We’ve never met, but to me the T* in LGBT (QQI2, etc), is as vital to the acronym as any other letter.

I’m a lesbian, queer cisgender woman and I applaud each and every diverse individual who puts themselves out there to live life authentically. And hope for each person who isn’t there yet that the efforts of those living OUT in their lives will pave the way for the rest.

I am grateful to the queer people who fought harder than I ever had to, making it possible for me to be out, as a young person in high school and now as a teacher in a public school system. Lesbians and Gay men, and any of us who pass in our day to day life, should be endlessly grateful to those who visibly push the boundaries. Trans* people and gender queer individuals are bearing the brunt of society’s sad, but still present animosity, violence and hostility – physically and emotionally absorbing the worst of what intolerant people throw towards OUR community. I recognize that I have privilege because more visible minorities, like many trans people, now experience/are experiencing what Lesbian and Gay people went through 15 years ago.
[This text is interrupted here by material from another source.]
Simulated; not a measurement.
{"formula": "ZrAs", "space_group": "Fm-3m", "property": "relaxed structure and formation energy", "method": {"name": "r²SCAN", "program": "dft", "known_error": "On compounds other than oxides and halides in our tests, it missed measured formation enthalpies by 0.06 eV per atom and volumes by 1.6% on average. Its competing phases and elements may have used any of our builds. Put on one zero, their energies agreed within 0.13 meV per atom in nine of ten, but about one magnetic run in fifty ended in another state."}, "notes": ["A learned potential took the relaxation's first steps, and DFT finished it. No distortion of lower symmetry was looked for, except any that an order of spins or orbitals brings, so the crystal may be unstable against one.", "The hull is built from a list of measured and predicted phases of these elements, in the same method. Most of those were relaxed by a learned potential and then loosely by DFT, which in a few left the potential's cell as it was.", "In our tests the cohesive energies of 22 transition metals missed by 0.4 eV per atom on average, and a compound carries its elements' errors in proportion.", "The states at the Fermi level are averaged over about 0.1 eV.", "The formation energy is relative to ω-Zr (lower in r²SCAN than its usual form) and black As (not its usual form).", "A real form can lie above another if it is made at high pressure or temperature. DFT can also misrank two forms, as r²SCAN puts rutile above anatase, and hcp Co above bcc."], "caution": "Some of these results are doubtful; see the notes after them.", "values": {"formation_energy_eV_per_atom": -1.267, "energy_above_hull_meV_per_atom": 65, "cohesive_energy_eV_per_atom": 5.55, "band_gap_eV": 0.0, "states_at_fermi_level_per_eV_per_atom": 0.5, "unenhanced_sommerfeld_coefficient_mJ_per_K2_per_mol_of_atoms": 1.19, "density_g_per_cm3": 6.78, "volume_Å3_per_atom": 20.34, "magnetic_order": "none", "dimensions_of_bonding": 3, "is_polar": false, "nearest_neighbours_Å": {"Zr–As": 2.73}, "neighbours": {"Zr": "6 As at 2.73 Å [ZrAs₆ octahedron]", "As": "6 Zr at 2.73 Å"}, "shortest_distances_of_other_pairs_Å": {"Zr–Zr": 3.86}, "lowest_mixture_of_other_formulas": [{"formula": "Zr4As3", "space_group": "I-43d", "share_of_atoms": 0.7, "formation_energy_eV_per_atom": -1.176, "structure_is_by_analogy": true}, {"formula": "ZrAs2", "space_group": "Pnma", "share_of_atoms": 0.3, "formation_energy_eV_per_atom": -0.959, "structure_is_from": "the Materials Project"}], "energy_above_that_mixture_meV_per_atom": -156}, "measured": ["Measured on ZrAs (P63/mmc): band gap 0 eV (metallic, no gap).", "Measured on ZrAs (P63/mmc): volume 20.16 Å³/atom (diffraction)."], "structure": {"cell": {"a": 5.459}, "sites": [["Zr", "4a", 0, 0, 0], ["As", "4b", 0.5, 0.5, 0.5]], "relaxed_in": "r²SCAN", "before_relaxation": {"source": "a calculated one from the Materials Project", "space_group": "Fm-3m", "cell": {"a": 5.459}, "sites": [["Zr", "4a", 0, 0, 0], ["As", "4b", 0.5, 0.5, 0.5]]}}, "notes_on_the_results": {"notes": ["Through its 6 As, Zr shares edges with 12 Zr, and corners with 6 Zr (Zr–As–Zr 180°).", "The crystal lies 65 meV per atom above another structure of this formula, a measured one (COD 9008970) in space group P6_3/mmc. That structure has a formation energy of −1.332 eV per atom and 20.5 Å³ per atom, and is listed with 8 atoms in its primitive cell. On its own mesh of k-points, that structure's gap is zero in r²SCAN.", "The relaxed crystal is itself among the listed phases, one from the Materials Project, and the Materials Project or the COD lists a sample in its space group.", "No lower state came from starting with parallel spins."]}, "run_times": {"relaxation_and_ground_state": ["r²SCAN single point, 4 runs (2 atoms): from 4 s (6×6×6 k-mesh, spin-polarised) to 6 s (11×11×11 k-mesh, spin-polarised, light settings) on 4 vCPUs (AMD EPYC), summing to 19 s.", "r²SCAN relaxation, 2 runs (2 atoms, 4 steps): 8 s (13×13×13 k-mesh) and 8 s (17×17×17 k-mesh) on 4 vCPUs (AMD EPYC).", "r²SCAN single point with band energies (2 atoms, 10×10×10 k-mesh, bands at 177 k-points): 6 s on 4 vCPUs (AMD EPYC).", "Together these used 2.7 vCPU-minutes."]}}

We should be allying ourselves with you, to bring the conditions for ALL people to the same standards enjoyed by the majority. I’m just not comfortable with the idea that these are separate fights.”L-Word lesbians” and GBFs would not be living as comfortably as they are now if it were not for the targets on the backs of people living further outside the ‘norm’. I get to feel ‘more normal’ because the trans community, assexual community and other identities are bearing the burden of society’s slow-moving education, intolerance and lack of awareness. I hope that makes sense.

Long-windedly … what I’m trying to say is that I’m on your side. I cannot know what it is like to be in your shoes. But I want to hear and share and validate your experience. And to thank you for your bravery. And to apologize that I even have to ‘thank you for the bravery’ of being yourself. Because it should not be this hard. And to make it easier, you should at least be able to rely on people who should know better – to have your back.
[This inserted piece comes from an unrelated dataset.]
-1.68, "HSE06-D3(BJ)": -1.72, "optB88-vdW": -1.93, "rev-vdW-DF2": -1.66, "ωB97M-V": -1.7}, "agreement": "The slab's 5 methods with dispersion agree on the sign, and span 0.27 eV, or 16% of r²SCAN+rVV10's value."}, {"quantity": "reaction energy with its last product in the gas, from the layer and the gas apart", "eV": {"r²SCAN+rVV10": -0.89, "HSE06-D3(BJ)": -0.85, "optB88-vdW": -0.88, "rev-vdW-DF2": -0.94, "ωB97M-V": -0.83}, "agreement": "The slab's 5 methods with dispersion agree on the sign, and span 0.11 eV, or 12% of r²SCAN+rVV10's value."}], "states": [{"state": "the reaction's top", "energy_eV": 0.3, "lengths_Å": {"Hf127–O115": 4.66, "C148–Si79": 2.24, "Hf127–C148": 2.3, "O115–Si79": 1.72}, "height_of_its_Hf_above_the_undisturbed_layer's_highest_heavy_atom_Å": 1.0, "bonded_neighbours_Å": {"Si79": "O70 1.65, O80 1.66, O115 1.72, O68 1.74, C148 2.24", "O115": "C114 1.33, Si79 1.72", "Hf127": "12 C at 2.24 to 2.53", "C148": "H151 1.08, H150 1.08, H149 1.09, Si79 2.24, Hf127 2.30"}, "bader_charges_e": {"Si79": 3.28, "O115": -1.41, "Hf127": 2.17, "C148": -0.72}, "gap_eV": {"r²SCAN+rVV10": 4.06, "HSE06-D3(BJ)": 4.96}, "dipole_e_Å": 0.61}, {"state": "the products on the surface", "energy_eV": -1.68, "lengths_Å": {"Hf127–O115": 2.24, "C148–Si79": 1.84, "Hf127–C148": 4.62, "O115–Si79": 4.5}, "height_of_its_Hf_above_the_undisturbed_layer's_highest_heavy_atom_Å": 1.0, "bonded_neighbours_Å": {"Si79": "O70 1.62, O80 1.65, O68 1.66, C148 1.84", "O115": "C114 1.27, Hf127 2.24", "Hf127": "O115 2.24, O116 2.31, 12 C at 2.28 to 2.66", "C148": "H151 1.09, H150 1.09, H149 1.09, Si79 1.84"}, "bader_charges_e": {"Si79": 3.24, "O115": -1.27, "Hf127": 2.27, "C148": -0.82}, "gap_eV": {"r²SCAN+rVV10": 4.27, "HSE06-D3(BJ)": 5.05}, "dipole_e_Å": 0.04}, {"state": "the surface without what leaves", "energy_eV": -0.89, "lengths_Å": {"C148–Si79": 1.84}, "bonded_neighbours_Å": {"Si79": "O70 1.63, O80 1.65, O68 1.66, C148 1.84", "C148": "H151 1.09, H150 1.09, H149 1.09, Si79 1.84"}, "bader_charges_e": {"Si79": 3.24, "C148": -0.79}, "gap_eV": {"r²SCAN+rVV10": 5.33, "HSE06-D3(BJ)": 6.62}, "dipole_e_Å": -0.18}], "positions_Å": {"the reaction's top": "O68 11.69 6.30 13.39; O70 9.73 6.69 14.88; Si79 11.34 6.46 15.09; O80 12.22 7.83 15.43; C114 13.14 4.57 16.03; O115 12.05 4.91 15.35; Hf127 11.27 6.83 19.52; C128 11.83 9.25 19.93; C129 12.61 8.46 20.81; C130 13.55 7.73 20.04; C131 13.33 8.04 18.68; C132 12.27 8.98 18.61; H133 11.03 9.91 20.21; H134 12.52 8.44 21.89; H135 14.29 7.05 20.41; H136 13.85 7.61 17.83; H137 11.87 9.39 17.70; C138 12.39 4.72 20.18; C139 11.87 5.30 21.37; C140 10.46 5.26 21.29; C141 10.10 4.67 20.06; C142 11.29 4.32 19.38; H143 13.43 4.60 19.92; H144 12.45 5.69 22.19; H145 9.77 5.65 22.03; H146 9.10 4.56 19.67; H147 11.33 3.86 18.41; C148 10.90 6.48 17.28; H149 11.98 6.31 17.32; H150 10.53 7.49 17.16; H151 10.19 5.66 17.32; C152 9.28 7.73 19.99; H153 9.16 8.01 21.04; H154 8.49 7.01 19.76; H155 9.08 8.63 19.41"}, "notes_on_the_results": {"doubts": ["Its saddle wasn't followed down to the reactants and the products."]}}], "not_searched": ["The clean face's reaction O–H* + HfCp₂Me₂ → O–Hf(C₅H₅)Me₂* + CpH wasn't searched here."], "rates": {"celsius": [150, 250, 350], "gas_pressure_Pa": 10, "log10_collisions_with_a_site_per_second": [4.1, 4.1, 4.1], "the_whole_molecule": {"vibrations": "estimated", "entropy_of_adsorption_J_per_mol_K_at_250_C_and_1_bar": -190, "desorption": {"log10_prefactor_per_second_at_250_C": 17.8, "arrhenius_activation_energy_eV_at_250_C": {"r²SCAN+rVV10": 0.69, "rev-vdW-DF2": 0.58, "optB88-vdW": 0.91, "HSE06-D3(BJ)": 0.69, "ωB97M-V": 0.78}, "log10_rate_constant_per_second": {"r²SCAN+rVV10": [9.6, 11.2, 12.2], "rev-vdW-DF2": [10.9, 12.2, 13.1], "optB88-vdW": [7.0, 9.1, 10.4], "HSE06-D3(BJ)": [9.6, 11.2, 12.2], "ωB97M-V": [8.4, 10.2, 11.4], "spread": [3.9, 3.1, 2.7]}}, "log10_share_of_sites_taken_if_it_did_not_react": {"r²SCAN+rVV10": [-5.4, -7.1, -8.1], "rev-vdW-DF2": [-6.7, -8.1, -9.0], "optB88-vdW": [-2.8, -5.0, -6.4], "HSE06-D3(BJ)": [-5.4, -7.1, -8.1], "ωB97M-V": [-4.3, -6.1, -7.4], "spread": [3.9, 3.1, 2.6]}}, "reactions": [{"equation": "O–H* + HfCp₂Me₂ → O–Hf(C₅H₅)₂Me* + CH₄", "vibrations": "from the clean face and estimated", "over_its_transition_state_from_the_bound_molecule": {"log10_prefactor_per_second_at_250_C": 12.1, "log10_rate_constant_per_second": {"r²SCAN+rVV10": [-6.6, -3.0, -0.6], "rev-vdW-DF2": [-6.2, -2.7, -0.3], "optB88-vdW": [-6.6, -3.1, -0.6], "HSE06-D3(BJ)": [-8.0, -4.1, -1.5], "ωB97M-V": [-8.0, -4.1, -1.5], "spread": [1.8, 1.4, 1.2]}}, "log10_rate_per_site_per_second_if_it_were_the_only_reaction": {"r²SCAN+rVV10": [-12.0, -10.0, -8.7], "rev-vdW-DF2": [-12.9, -10.8, -9.4], "optB88-vdW": [-9.5, -8.0, -7.0], "HSE06-D3(BJ)": [-13.4, -11.2, -9.7], "ωB97M-V": [-12.3, -10.3, -8.9], "spread": [3.9, 3.2, 2.7]}}, {"equation": "[C₂H₃O₂]* + HfCp₂Me₂ → Me* + [C₂H₃O₂]Hf(C₅H₅)₂Me, where the inhibitor's group is in square brackets", "vibrations": "calculated and estimated", "over_its_transition_state_from_the_bound_molecule": {"log10_prefactor_per_second_at_250_C": 12.0, "arrhenius_activation_energy_eV_at_250_C": {"r²SCAN+rVV10": 1.12, "rev-vdW-DF2": 1.04, "optB88-vdW": 1.14, "HSE06-D3(BJ)": 1.09, "ωB97M-V": 1.2}, "log10_rate_constant_per_second": {"r²SCAN+rVV10": [-1.3, 1.2, 3.0], "rev-vdW-DF2": [-0.4, 1.9, 3.6], "optB88-vdW": [-1.6, 1.0, 2.8], "HSE06-D3(BJ)": [-1.0, 1.4, 3.1], "ωB97M-V": [-2.3, 0.4, 2.3], "spread": [1.9, 1.5, 1.3]}}, "log10_reverse_rate_constant_per_second": {"r²SCAN+rVV10": [-10.9, -6.3, -3.2], "rev-vdW-DF2": [-11.2, -6.5, -3.4], "optB88-vdW": [-11.7, -7.0, -3.7], "HSE06-D3(BJ)": [-11.2, -6.6, -3.4], "ωB97M-V": [-11.1, -6.5, -3.3], "spread": [0.8, 0.7, 0.5]}, "desorption_of_its_by_product": {"log10_prefactor_per_second_at_250_C": 19.0, "arrhenius_activation_energy_eV_at_250_C": {"r²SCAN+rVV10": 0.7, "rev-vdW-DF2": 0.64, "optB88-vdW": 0.96, "HSE06-D3(BJ)": 0.79, "ωB97M-V": 0.79}, "log10_rate_constant_per_second": {"r²SCAN+rVV10": [10.7, 12.3, "at once"], "rev-vdW-DF2": [11.4, 12.9, "at once"], "optB88-vdW": [7.5, 9.7, 11.2], "HSE06-D3(BJ)": [9.6, 11.4, 12.6], "ωB97M-V": [9.6, 11.4, 12.6], "spread": [3.9, 3.2, null]}}, "log10_chance_that_a_colliding_molecule_reacts_before_it_leaves": {"r²SCAN+rVV10": [-10.9, -9.9, -9.3], "rev-vdW-DF2": [-11.3, -10.3, -9.5], "optB88-vdW": [-8.6, -8.1, -7.7], "HSE06-D3(BJ)": [-10.6, -9.7, -9.1], "ωB97M-V": [-10.7, -9.8, -9.2], "spread": [2.7, 2.2, 1.8]}, "log10_rate_per_site_per_second_if_it_were_the_only_reaction": {"r²SCAN+rVV10": [-6.7, -5.8, -5.2], "rev-vdW-DF2": [-7.2, -6.2, -5.5], "optB88-vdW": [-4.4, -4.0, -3.6], "HSE06-D3(BJ)": [-6.5, -5.6, -5.0], "ωB97M-V": [-6.6, -5.7, -5.1], "spread": [2.8, 2.2, 1.9]}}]}}, "on_the_layer_with_one_molecule_missing": {"the_layer_alone": {"room_above_the_roomiest_site_Å": 5.2, "gap_eV": {"r²SCAN+rVV10": 5.16, "HSE06-D3(BJ)": 6.57}, "band_edges_from_the_vacuum_eV": {"r²SCAN+rVV10": {"highest_filled": -7.01, "lowest_empty": -1.85}, "HSE06-D3(BJ)": {"highest_filled": -7.95, "lowest_empty": -1.38}}, "dipole_e_Å": -0.27}, "binding": {"value": {"quantity": "adsorption energy of the whole precursor, which is negative where it binds", "eV": {"r²SCAN+rVV10": -0.78, "HSE06-D3(BJ)": -0.85, "optB88-vdW": -1.02, "rev-vdW-DF2": -0.69, "ωB97M-V": -0.89}, "agreement": "The slab's 5 methods with dispersion agree on the sign, and span 0.33 eV, or 42% of r²SCAN+rVV10's value."}, "held_by": "no bond or hydrogen bond, going by distances", "shortest_distances_Å": {"its H to the face's O": 2.41}, "height_of_its_Hf_above_the_undisturbed_layer's_highest_heavy_atom_Å": 0.5, "bader_charge_of_the_bound_molecule_e": 0.01}, "reactions": [{"sort": "exchange of its Me with the face's O–H", "equation": "O–H* + HfCp₂Me₂ → O–Hf(C₅H₅)₂Me* + CH₄", "outcome": "DFT converged a saddle, which in the learned potential leads from the whole precursor to the products. On the way in between the inhibitors, the potential found no hump that lay above both its own top of the reaction and a level 1.1 eV under the gas.", "values": [{"quantity": "energy of the saddle, from the layer and the gas apart", "eV": {"r²SCAN+rVV10": -0.04, "HSE06-D3(BJ)": -0.08, "optB88-vdW": -0.34, "rev-vdW-DF2": -0.02, "ωB97M-V": -0.01}, "agreement": "The slab's 5 methods with dispersion agree on the sign, and span 0.33 eV, about a value near zero."}, {"quantity": "barrier, from the bound precursor to the saddle", "eV": {"r²SCAN+rVV10": 0.73, "HSE06-D3(BJ)": 0.77, "optB88-vdW": 0.68, "rev-vdW-DF2": 0.68, "ωB97M-V": 0.87}, "agreement": "The slab's 5 methods with dispersion span 0.19 eV, or 26% of r²SCAN+rVV10's value."}, {"quantity": "that top less the same reaction's on the clean face, each from its own reactants apart, in its own cell and at its own best site, which needn't be the same one", "eV": {"r²SCAN+rVV10": 0.69, "HSE06-D3(BJ)": 0.76, "optB88-vdW": 0.72, "rev-vdW-DF2": 0.7, "ωB97M-V": 0.65}, "agreement": "The slab's 5 methods with dispersion agree on the sign, and span 0.11 eV, or 16% of r²SCAN+rVV10's value."}, {"quantity": "reaction energy with all the products on the surface, from the layer and the gas apart", "eV": {"r²SCAN+rVV10": -2.01, "HSE06-D3(BJ)": -2.06, "optB88-vdW": -2.35, "rev-vdW-DF2": -1.89, "ωB97M-V": -2.12}, "agreement": "The slab's 5 methods with dispersion agree on the sign, and span 0.46 eV, or 23% of r²SCAN+rVV10's value."}, {"quantity": "reaction energy with its last product in the gas, from the layer and the gas apart", "eV": {"r²SCAN+rVV10": -2.29, "HSE06-D3(BJ)": -2.36, "optB88-vdW": -2.54, "rev-vdW-DF2": -2.2, "ωB97M-V": -2.36}, "agreement": "The slab's 5 methods with dispersion agree on the sign, and span 0.34 eV, or 15% of r²SCAN+rVV10's value."}], "states": [{"state": "the reaction's top", "energy_eV": -0.04, "lengths_Å": {"H91–C143": 1.35, "Hf122–O90": 2.96, "O90–H91": 1.27, "Hf122–C143": 2.39}, "height_of_its_Hf_above_the_undisturbed_layer's_highest_heavy_atom_Å": -0.3, "bonded_neighbours_Å": {"O90": "Si71 1.57", "H91": "C143 1.35, Hf122 2.30", "Hf122": "12 C at 2.26 to 2.54, H91 2.30", "C143": "H146 1.09, H144 1.09, H145 1.09, H91 1.35, Hf122 2.39"}, "bader_charges_e": {"O90": -1.54, "H91": 0.44, "Hf122": 2.21, "C143": -0.5}, "gap_eV": {"r²SCAN+rVV10": 4.21, "HSE06-D3(BJ)": 5.04}, "dipole_e_Å": -0.24}, {"state": "the products on the surface", "energy_eV": -2.01, "lengths_Å": {"H91–C143": 1.09, "Hf122–O90": 2.03, "O90–H91": 4.17, "Hf122–C143": 4.29}, "height_of_its_Hf_above_the_undisturbed_layer's_highest_heavy_atom_Å": -1.2, "bonded_neighbours_Å": {"O90": "Si71 1.59, Hf122 2.03", "H91": "C143 1.09", "Hf122": "O90 2.03, 11 C at 2.24 to 2.54", "C143": "H145 1.09, H144 1.09, H91 1.09, H146 1.09"}, "bader_charges_e": {"O90": -1.54, "H91": -0.01, "Hf122": 2.28, "C143": 0.0}, "gap_eV": {"r²SCAN+rVV10": 3.94, "HSE06-D3(BJ)": 4.73}, "dipole_e_Å": -0.42}, {"state": "the surface without what leaves", "energy_eV": -2.29, "lengths_Å": {"Hf122–O90": 2.0}, "height_of_its_Hf_above_the_undisturbed_layer's_highest_heavy_atom_Å": -0.9,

Some of the coverage is obviously satire, like good old Penny  http://www.gallerynews.com/current/you-cant-change-your-sex-and-thats-final-says-eminent-psychiatrist/

but subtlety can be tricky. And anger is so much more obvious. When it’s you in the cross hairs, its about more than tropes and disembodied politics. It’s life and death. Your life.

As Alix Olson says,

“Sometimes anger’s subtle, less rage than sad

leaking slow, through spigots you didn’t know you had

and sometimes it’s just, ‘Fuck you… fuck you’

You know, and to me, that’s poetry, too.”